Eclipse research: Brandywine professor-student duo lends NASA a hand

MEDIA, Pa. — The total eclipse on Aug. 21 sent faculty, staff and students from around the state outside to watch the action. While most of the Penn State community had their eyes on the skies, two people at Penn State Brandywine were thinking about the ground and air around them.

Professor of Earth Sciences Laura Guertin took on a project spearheaded by the National Aeronautics and Space Administration (NASA). The project tracked ground and air temperatures at various locations in the United States before, during and after the eclipse.

Data will be analyzed and used by students and faculty on campus to understand the impacts of the eclipse on the local environment. It also has been submitted to NASA for the organization’s database.

Guertin, a major advocate of student involvement in research, enlisted first-year student Gabe Schaefer to work with her on the NASA project.

“I was excited to get involved with research as a freshman,” Schaefer said. “It’s a great way to get an early idea of what the process looks like.”

Together, Guertin and Schaefer monitored the air and ground temperature on campus the day before the eclipse, during the eclipse and immediately afterward.

“An hour before the eclipse, it was 84 degrees outside,” said Schaefer. “Totality was at 2:43 p.m., and by then it was 79 degrees. It was a very sudden decrease in temperature — but after the eclipse, the temperature increased much more gradually. It was interesting.”

Penn State Brandywine Eclipse research data

This graph shows the air temperature at Penn State Brandywine before, during and after the eclipse on August 21. All data was recorded by Guertin and Schaefer and was submitted to NASA. 

Credit: Laura Guertin

The data from Brandywine will be compared with similar studies from across the country to see how totality — the amount of sun exposure covered by the eclipse — affected temperature changes.

“Brandywine saw 75 percent totality,” Schaefer said. “We’re comparing that with areas that were in complete totality, like Oregon and South Carolina. There were also hubs in places like Maine and California, which had different totality levels, doing the same research.”

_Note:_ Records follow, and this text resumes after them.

Relaxed structures: Nb2MoCN2

One point defect at a time was put into Nb2MoCN2: C vacancy; N-on-C antisite; Mo vacancy. The perfect cell has 24 atoms. Its lattice was held, and the atoms relaxed.

Nb2MoCN2 (P3m1), relaxed in r2SCAN+rVV10:
{"group": "P3m1", "cell": {"a": 2.935, "c": 8.583}, "sites": [["C", "1c", "2/3", "1/3", 0.6562], ["Mo", "1a", 0, 0, 0.5004], ["N", "1c", "2/3", "1/3", 0.0039], ["N", "1c", "2/3", "1/3", 0.3381], ["Nb", "1a", 0, 0, 0.1689], ["Nb", "1a", 0, 0, 0.8325]]}

A neutral C vacancy in Nb2MoCN2 (P3m1), 24-atom cell, relaxed in r2SCAN:
{"group": "P3m1", "cell": {"a": 5.881, "c": 8.594}, "sites": [["C", "3d", 0.5001, 0.0002, 0.3431], ["Mo", "1c", "2/3", "1/3", 0.5], ["Mo", "3d", 0.1683, 0.3366, 0.5007], ["N", "1a", 0, 0, 0.6564], ["N", "1a", 0, 0, 0.9952], ["N", "3d", 0.0003, 0.5001, 0.6635], ["N", "3d", 0.0018, 0.5009, 0.9967], ["Nb", "1c", "2/3", "1/3", 0.1703], ["Nb", "1c", "2/3", "1/3", 0.8323], ["Nb", "3d", 0.1661, 0.3323, 0.1663], ["Nb", "3d", 0.1663, 0.3327, 0.8306]]}

A neutral C vacancy in Nb2MoCN2 (P3m1), 24-atom cell, relaxed in PBEsol:
{"group": "P3m1", "cell": {"a": 5.845, "c": 8.532}, "sites": [["C", "3d", 0.5001, 0.0001, 0.3425], ["Mo", "1c", "2/3", "1/3", 0.5003], ["Mo", "3d", 0.1682, 0.3363, 0.5009], ["N", "1a", 0, 0, 0.6561], ["N", "1a", 0, 0, 0.996], ["N", "3d", 0.0005, 0.5002, 0.6636], ["N", "3d", 0.0023, 0.5012, 0.997], ["Nb", "1c", "2/3", "1/3", 0.1697], ["Nb", "1c", "2/3", "1/3", 0.8324], ["Nb", "3d", 0.1661, 0.3321, 0.1663], ["Nb", "3d", 0.1664, 0.3327, 0.8306]]}

A neutral C vacancy in Nb2MoCN2 (P3m1), 24-atom cell, relaxed in r2SCAN+rVV10:
{"group": "P3m1", "cell": {"a": 5.869, "c": 8.583}, "sites": [["C", "3d", 0.3331, 0.1666, 0.343], ["Mo", "1a", 0, 0, 0.5001], ["Mo", "3d", 0.5015, 0.0029, 0.5008], ["N", "1b", "1/3", "2/3", 0.6567], ["N", "1b", "1/3", "2/3", 0.9951], ["N", "3d", 0.3337, 0.1668, 0.6635], ["N", "3d", 0.3351, 0.1676, 0.9968], ["Nb", "1a", 0, 0, 0.1701], ["Nb", "1a", 0, 0, 0.8324], ["Nb", "3d", 0.0007, 0.5003, 0.8306], ["Nb", "3d", 0.0015, 0.5008, 0.1663]]}

A neutral N-on-C antisite in Nb2MoCN2 (P3m1), 24-atom cell, relaxed in r2SCAN:
{"group": "P3m1", "cell": {"a": 5.881, "c": 8.594}, "sites": [["C", "3d", 0.5003, 0.0006, 0.3431], ["Mo", "1c", "2/3", "1/3", 0.4998], ["Mo", "3d", 0.1669, 0.3338, 0.4993], ["N", "1a", 0, 0, 0.3413], ["N", "1a", 0, 0, 0.6617], ["N", "1a", 0, 0, 0.9972], ["N", "3d", 0.0011, 0.5005, 0.9972], ["N", "3d", 0.002, 0.501, 0.662], ["Nb", "1c", "2/3", "1/3", 0.1679], ["Nb", "1c", "2/3", "1/3", 0.8313], ["Nb", "3d", 0.1666, 0.3332, 0.1677], ["Nb", "3d", 0.1667, 0.3335, 0.8311]]}

A neutral N-on-C antisite in Nb2MoCN2 (P3m1), 24-atom cell, relaxed in PBEsol:
{"group": "P3m1", "cell": {"a": 5.845, "c": 8.532}, "sites": [["C", "3d", 0.5003, 0.0006, 0.3425], ["Mo", "1c", "2/3", "1/3", 0.5001], ["Mo", "3d", 0.1668, 0.3336, 0.4995], ["N", "1a", 0, 0, 0.3408], ["N", "1a", 0, 0, 0.6621], ["N", "1a", 0, 0, 0.9973], ["N", "3d", 0.0011, 0.5006, 0.9975], ["N", "3d", 0.0019, 0.501, 0.6623], ["Nb", "1c", "2/3", "1/3", 0.1675], ["Nb", "1c", "2/3", "1/3", 0.8312], ["Nb", "3d", 0.1665, 0.3331, 0.1675], ["Nb", "3d", 0.1667, 0.3334, 0.831]]}

A neutral N-on-C antisite in Nb2MoCN2 (P3m1), 24-atom cell, relaxed in r2SCAN+rVV10:
{"group": "P3m1", "cell": {"a": 5.869, "c": 8.583}, "sites": [["C", "3d", 0.5003, 0.0006, 0.343], ["Mo", "1c", "2/3", "1/3", 0.4999], ["Mo", "3d", 0.1669, 0.3338, 0.4994], ["N", "1a", 0, 0, 0.3413], ["N", "1a", 0, 0, 0.6617], ["N", "1a", 0, 0, 0.9972], ["N", "3d", 0.0011, 0.5005, 0.9972], ["N", "3d", 0.002, 0.501, 0.662], ["Nb", "1c", "2/3", "1/3", 0.1678], ["Nb", "1c", "2/3", "1/3", 0.8313], ["Nb", "3d", 0.1666, 0.3332, 0.1676], ["Nb", "3d", 0.1667, 0.3335, 0.8311]]}

A neutral Mo vacancy in Nb2MoCN2 (P3m1), 24-atom cell, relaxed in r2SCAN:
{"group": "P3m1", "cell": {"a": 5.881, "c": 8.594}, "sites": [["C", "1a", 0, 0, 0.3454], ["C", "3d", 0.0241, 0.512, 0.3383], ["Mo", "3d", 0.1714, 0.3428, 0.4967], ["N", "1a", 0, 0, 0.6585], ["N", "1a", 0, 0, 0.9941], ["N", "3d", 0.0172, 0.5086, 0.6703], ["N", "3d", 0.5005, 0.0011, 0.9977], ["Nb", "1c", "2/3", "1/3", 0.1817], ["Nb", "1c", "2/3", "1/3", 0.8168], ["Nb", "3d", 0.1669, 0.3339, 0.1677], ["Nb", "3d", 0.1686, 0.3372, 0.8305]]}

A neutral Mo vacancy in Nb2MoCN2 (P3m1), 24-atom cell, relaxed in PBEsol:
{"group": "P3m1", "cell": {"a": 5.845, "c": 8.532}, "sites": [["C", "1a", 0, 0, 0.3447], ["C", "3d", 0.0242, 0.5121, 0.3379], ["Mo", "3d", 0.1708, 0.3416, 0.4975], ["N", "1a", 0, 0, 0.6597], ["N", "1a", 0, 0, 0.9945], ["N", "3d", 0.0171, 0.5085, 0.6699], ["N", "3d", 0.501, 0.0019, 0.9977], ["Nb", "1c", "2/3", "1/3", 0.1802], ["Nb", "1c", "2/3", "1/3", 0.8173], ["Nb", "3d", 0.1667, 0.3334, 0.1676], ["Nb", "3d", 0.1684, 0.3367, 0.8307]]}

A neutral Mo vacancy in Nb2MoCN2 (P3m1), 24-atom cell, relaxed in r2SCAN+rVV10:
{"group": "P3m1", "cell": {"a": 5.869, "c": 8.583}, "sites": [["C", "1a", 0, 0, 0.3453], ["C", "3d", 0.0234, 0.5117, 0.3385], ["Mo", "3d", 0.1713, 0.3425, 0.4969], ["N", "1a", 0, 0, 0.6586], ["N", "1a", 0, 0, 0.9942], ["N", "3d", 0.0169, 0.5085, 0.6699], ["N", "3d", 0.5007, 0.0013, 0.9978], ["Nb", "1c", "2/3", "1/3", 0.1817], ["Nb", "1c", "2/3", "1/3", 0.8166], ["Nb", "3d", 0.167, 0.3339, 0.1676], ["Nb", "3d", 0.1686, 0.3371, 0.8306]]}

Although Guertin and Schaefer have wrapped up their data collection for NASA, they have now turned their sights toward another outlet for their labors. Schaefer will be presenting their research at the American Geophysical Union Virtual Poster Showcase — an international conference.

“It’s rare to see a new student so eager and ready to jump into undergraduate research,” Guertin said. “Gabe took advantage of this opportunity without hesitation — and now, before the end of his first semester, he will be presenting his research at an international conference.”

After college, Schaefer plans to find work in the research and development of alternate fuels and technologies. He looks forward to applying his research in new arenas and credits his newfound passion for research to Guertin’s encouragement and guidance.

“Dr. Guertin has helped me a lot,” he said. “Because of this project, I have a much better sense of how research works and what it requires of me.”